The issue with the argument is both of you are using the start of VII (limited options and gear) as the basis against the end game of VI (all espers available, all characters available, practical leveling points), when the truth is VI's esper system is pretty limited for awhile. Let's not forget the stat bonuses espers give and how the WoR espers give the better ones so you're kind of discouraged to seriously level until late in the game after you get everyone back and acquired all of the Espers if you're going for some serious applications of the system.
That's a load of bull, All Materia still works on magic materia, Quad still works on everything that was applicable to begin with, Elemental will literally make your character invincible. Sure Sneak attack and final attack don't work but they are pretty unnecessary for most things in the game anyway. The Master Command bug is pretty lethal. It's far from limited or poor, of anything it's improved since you don't have to deal with the "tough decisions". I'll give you leveling it is more time consuming but it's Acquisition is far more game breaking.Additionally, Master Materias simply grant access to all the stated abilities - they have limited/poor connectivity to support materias. The grind to get master materias is a lot more punishing, too.

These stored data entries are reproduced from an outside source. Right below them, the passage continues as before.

We ran DFT (r2SCAN) on an O atom (bonded to 3 In; 3.70 Å from the defect) at interstitial H (charge -1; as a hydroxyl; nearest metals Zn at 2.6 Å, In at 2.7 Å, In at 2.7 Å, Zn at 2.9 Å and In at 2.9 Å) in amorphous multicomponent oxide with In, Ga and Zn cations in a mole ratio of 2:1:2 (remark: such values missed their lab check; a learned potential made the glass; it may ionize in a larger cell; metals trap two of the electrons, and in HSE06 such forms are almost never as stable as charge +1) and found that its quadrupole coupling C_Q of ¹⁷O is 4.82 MHz and its field-gradient asymmetry η is 0.31.
When an O atom (neighbours Ga at 1.81 Å (which has 4 O), Ga at 1.81 Å (4 O), In at 2.46 Å (5 O); 2.62 Å from the defect) at interstitial H (charge -1; as H on metal; nearest metals In at 1.9 Å, In at 2.0 Å, Ga at 3.2 Å, Ga at 3.3 Å and Ga at 3.4 Å) in am-InGaZnO₄ is calculated with HSE06 on r²SCAN geometries (remark: such values missed their lab check; a learned potential made the glass; usually not the lowest form at this charge; includes a lasting rearrangement of the glass), the quadrupole coupling C_Q of ¹⁷O is 5.40 MHz and the field-gradient asymmetry η is 0.09.
We ran LAK on r²SCAN geometries on an O atom (bonded to 4 Zn; 2.90 Å from the defect) at interstitial H (charge +1; as a hydroxyl; nearest metals Zn at 2.4 Å, Zn at 2.6 Å, Zn at 2.6 Å, In at 2.7 Å and Zn at 2.8 Å) in amorphous indium-zinc oxide (1:2 In:Zn) (remark: such values missed their lab check; a learned potential made the glass) and found that its quadrupole coupling C_Q of ¹⁷O is 2.20 MHz.
When an O atom (bonded to 3 In; 3.14 Å from the defect) at an O vacancy (charge 0; the missing O was bonded to 3 Ga; nearest metals Ga at 1.5 Å, Ga at 1.7 Å, Ga at 2.5 Å, In at 3.0 Å and Ga at 3.3 Å) in amorphous In-Ga oxide (In:Ga = 1:1) is calculated with HSE06 on r²SCAN geometries (remark: such values missed their lab check; a learned potential made the glass), the quadrupole coupling C_Q of ¹⁷O is 4.37 MHz.
We ran DFT (r2SCAN) on an O atom (bonded to 2 In and 1 Ga at 1.89 to 2.31 Å) in amorphous multicomponent oxide with In, Ga and Zn cations in a mole ratio of 2:2:1 (defect-free, quenched sample 1) (remark: such values missed their lab check; a learned potential made the glass) and found that its quadrupole coupling C_Q of ¹⁷O is -3.68 MHz and its field-gradient asymmetry η is 0.79.
We ran LAK on r²SCAN geometries on an O atom (bonded to 3 In; to 3 In and 1 Zn without the defect; 2.50 Å from the defect) at interstitial H (charge +1; as a hydroxyl; nearest metals Zn at 2.4 Å, Zn at 2.4 Å, In at 2.7 Å, In at 2.8 Å and In at 2.8 Å) in amorphous In-Ga-Zn oxide (In:Ga:Zn = 2:1:3) (remark: such values missed their lab check; a learned potential made the glass) and found that its quadrupole coupling C_Q of ¹⁷O is 2.50 MHz.
When an O atom (bonded to 3 In; 2.70 Å from the defect) at interstitial H (charge -1; as H on metal; nearest metals In at 1.7 Å, In at 2.1 Å, Zn at 2.5 Å, In at 3.2 Å and In at 3.4 Å) in amorphous multicomponent oxide with In, Ga and Zn cations in a mole ratio of 2:1:1 is calculated with HSE06 on r²SCAN geometries (remark: such values missed their lab check; a learned potential made the glass; usually not the lowest form at this charge; includes a lasting rearrangement of the glass), the quadrupole coupling C_Q of ¹⁷O is 4.96 MHz.
When an O atom (bonded to 1 In and 3 Zn; 2.60 Å from the defect) at interstitial H (charge -1; as H on metal; nearest metals Zn at 1.7 Å, Ga at 1.7 Å, Zn at 2.3 Å, Zn at 2.7 Å and Ga at 3.1 Å) in amorphous multicomponent oxide with In, Ga and Zn cations in a mole ratio of 4:1:1 is calculated with LAK on r²SCAN geometries (remark: such values missed their lab check; a learned potential made the glass; usually not the lowest form at this charge), the quadrupole coupling C_Q of ¹⁷O is 2.02 MHz.
When an O atom (bonded to 2 In and 1 Ga at 1.82 to 2.10 Å) in amorphous multicomponent oxide with In, Ga and Zn cations in a mole ratio of 1:3:2 (defect-free, quenched sample 1) is calculated with HSE06 on r²SCAN geometries (remark: such values missed their lab check; a learned potential made the glass), the quadrupole coupling C_Q of ¹⁷O is 5.63 MHz.
When an O atom (bonded to 3 Ga; 3.72 Å from the defect) at interstitial H (charge -1; as H on metal; nearest metals Ga at 1.5 Å, Ga at 2.9 Å, Ga at 2.9 Å, Ga at 3.0 Å and Ga at 3.0 Å) in am-Ga₂O₃ is calculated with LAK on r²SCAN geometries (remark: such values missed their lab check; a learned potential made the glass; usually not the lowest form at this charge; includes a lasting rearrangement of the glass), the quadrupole coupling C_Q of ¹⁷O is 4.40 MHz.
We ran LAK on r²SCAN geometries on an O atom (neighbours In at 2.04 Å (which has 5 O), In at 2.08 Å (5 O), In at 2.11 Å (5 O); 2.85 Å from the defect) at an O vacancy holding one H (charge -1; as H on metal; the missing O was bonded to 2 In and 1 Zn; nearest metals In at 1.6 Å, In at 2.1 Å, In at 2.2 Å, Zn at 2.6 Å and Zn at 3.1 Å) in amorphous In-Ga-Zn oxide (In:Ga:Zn = 3:1:1) (remark: such values missed their lab check; a learned potential made the glass; it may ionize in a larger cell; metals trap two of the electrons, and in HSE06 such forms are almost never as stable as charge +1) and found that its quadrupole coupling C_Q of ¹⁷O is 4.50 MHz and its field-gradient asymmetry η is 0.61.
We ran LAK on r²SCAN geometries on an O atom (bonded to 4 Zn; 2.91 Å from the defect) at interstitial H (charge +1; as a hydroxyl; nearest metals Zn at 2.3 Å, Zn at 2.3 Å, Zn at 2.5 Å, Zn at 2.5 Å and In at 2.6 Å) in amorphous indium-zinc oxide (1:3 In:Zn) (remark: such values missed their lab check; a learned potential made the glass) and found that its quadrupole coupling C_Q of ¹⁷O is 5.15 MHz.
When an O atom (bonded to 1 In and 3 Ga; 2.96 Å from the defect) at interstitial H (charge -1; as a hydroxyl; nearest metals Ga at 2.5 Å, In at 2.5 Å, Ga at 2.5 Å, Ga at 2.8 Å and In at 2.9 Å) in amorphous In-Ga oxide (In:Ga = 1:5) is calculated with LAK on r²SCAN geometries (remark: such values missed their lab check; a learned potential made the glass; metals trap two of the electrons, and in HSE06 such forms are almost never as stable as charge +1), the quadrupole coupling C_Q of ¹⁷O is -2.14 MHz.
We ran LAK on r²SCAN geometries on an O atom (bonded to 2 Ga and 1 Zn; 3.52 Å from the defect) at interstitial H (charge -1; as H on metal; nearest metals Ga at 1.6 Å, Ga at 1.7 Å, Ga at 2.9 Å, Ga at 3.1 Å and Ga at 3.2 Å) in amorphous In-Ga-Zn oxide (In:Ga:Zn = 1:4:1) (remark: such values missed their lab check; a learned potential made the glass; usually not the lowest form at this charge; the sign means little, as η is near 1) and found that its quadrupole coupling C_Q of ¹⁷O is -4.55 MHz.
When an O atom (bonded to 2 Ga and 1 Zn; 2.88 Å from the defect) at interstitial H (charge -1; as a hydroxyl; nearest metals Zn at 2.4 Å, Ga at 2.5 Å, Zn at 2.5 Å, Zn at 2.5 Å and Ga at 3.0 Å) in amorphous Ga-Zn oxide (Ga:Zn = 1:2) is calculated with LAK on r²SCAN geometries (remark: such values missed their lab check; a learned potential made the glass; metals trap two of the electrons, and in HSE06 such forms are almost never as stable as charge +1), the quadrupole coupling C_Q of ¹⁷O is 4.73 MHz.
When an O atom (bonded to 2 Ga and 1 Zn at 1.84 to 1.89 Å) in amorphous multicomponent oxide with In, Ga and Zn cations in a mole ratio of 3:2:1 (defect-free, quenched sample 2) is calculated with LAK on r²SCAN geometries (remark: such values missed their lab check; a learned potential made the glass), the quadrupole coupling C_Q of ¹⁷O is 4.59 MHz.
When an O atom (bonded to 3 In; 3.22 Å from the defect) at an O vacancy holding one H (charge -1; as H on metal; the missing O was bonded to 2 In and 1 Ga; nearest metals Ga at 2.0 Å, In at 2.7 Å, In at 3.0 Å, In at 3.1 Å and In at 3.4 Å) in amorphous multicomponent oxide with In, Ga and Zn cations in a mole ratio of 10:1:1 is calculated with LAK on r²SCAN geometries (remark: such values missed their lab check; a learned potential made the glass; it may ionize in a larger cell; metals trap two of the electrons, and in HSE06 such forms are almost never as stable as charge +1; includes a lasting rearrangement of the glass), the quadrupole coupling C_Q of ¹⁷O is 3.67 MHz.
We ran LAK on r²SCAN geometries on an O atom (bonded to 2 In and 1 Zn; to 2 In and 2 Zn without the defect; 2.71 Å from the defect) at an O vacancy (charge 0; the missing O was bonded to 1 In and 3 Zn; nearest metals In at 1.5 Å, Zn at 1.5 Å, Zn at 2.4 Å, Zn at 2.9 Å and In at 3.5 Å) in amorphous multicomponent oxide with In, Ga and Zn cations in a mole ratio of 5:1:6 (remark: such values missed their lab check; a learned potential made the glass; it may ionize in a larger cell) and found that its quadrupole coupling C_Q of ¹⁷O is 5.41 MHz.
When an O atom (bonded to 3 In; 3.17 Å from the defect) at an O vacancy (charge 0; the missing O was bonded to 3 In; nearest metals In at 1.5 Å, In at 2.1 Å, In at 2.5 Å, Zn at 2.8 Å and Zn at 3.3 Å) in amorphous multicomponent oxide with In, Ga and Zn cations in a mole ratio of 4:2:3 is calculated with LAK on r²SCAN geometries (remark: such values missed their lab check; a learned potential made the glass; the sign means little, as η is near 1), the quadrupole coupling C_Q of ¹⁷O is 3.29 MHz.
When an O atom (bonded to 1 Ga and 3 Zn at 1.81 to 2.20 Å) in amorphous gallium-zinc oxide (1:5 Ga:Zn) (defect-free, quenched sample 1) is calculated with LAK on r²SCAN geometries (remark: such values missed their lab check; a learned potential made the glass), the quadrupole coupling C_Q of ¹⁷O is 3.17 MHz.
When an O atom (bonded to 3 In; 3.49 Å from the defect) at an O vacancy (charge +2; the missing O was bonded to 3 In and 1 Zn; nearest metals Zn at 2.5 Å, In at 2.6 Å, In at 2.7 Å, In at 2.7 Å and In at 3.0 Å) in amorphous indium-zinc oxide (5:1 In:Zn) is calculated with HSE06 on r²SCAN geometries (remark: such values missed their lab check; a learned potential made the glass), the quadrupole coupling C_Q of ¹⁷O is 4.14 MHz.
We ran HSE06 on r²SCAN geometries on an O atom (bonded to 2 In and 1 Ga; 3.59 Å from the defect) at interstitial H (charge -1; as H on metal; nearest metals In at 1.9 Å, Ga at 2.4 Å, In at 2.6 Å, Ga at 2.9 Å and In at 3.0 Å) in amorphous indium-gallium oxide (2:1 In:Ga) (remark: such values missed their lab check; a learned potential made the glass; usually not the lowest form at this charge) and found that its quadrupole coupling C_Q of ¹⁷O is 6.12 MHz.
When an O atom (bonded to 3 In at 2.09 to 2.14 Å) in amorphous indium-zinc oxide (2:1 In:Zn) (defect-free, quenched sample 2) is calculated with DFT (r2SCAN) (remark: such values missed their lab check; a learned potential made the glass), the quadrupole coupling C_Q of ¹⁷O is 5.59 MHz and the field-gradient asymmetry η is 0.55.
When an O atom (bonded to 4 In and 1 Zn; to 3 In and 1 Zn without the defect; 3.00 Å from the defect) at interstitial H (charge -1; as H on metal; nearest metals In at 1.8 Å, Ga at 2.0 Å, Ga at 2.6 Å, Zn at 2.8 Å and In at 3.4 Å) in amorphous multicomponent oxide with In, Ga and Zn cations in a mole ratio of 5:1:3 is calculated with HSE06 on r²SCAN geometries (remark: such values missed their lab check; a learned potential made the glass; usually not the lowest form at this charge), the quadrupole coupling C_Q of ¹⁷O is 3.42 MHz.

Levels still matter for those fight if you want to make it easier, and technically neither WEAPON is actually all that hard; you don't need terribly complex materia configurations to beat them, hell I've beaten Ruby with four materia and it wasn't even a real challenge. If we're going to use superbosses as justification for overdeveloped and largely unnecessary customization systems then the GBA version of VI gives you the Dragon's Den with 18 bosses that actually require you to utilize the customization system fully. Any boss battle let alone a series of them that makes spamming Quick not feel like total cheese are some pretty nasty bosses in my book. It is the only part of the game that I feel fully warrants the need for every character to know every spell.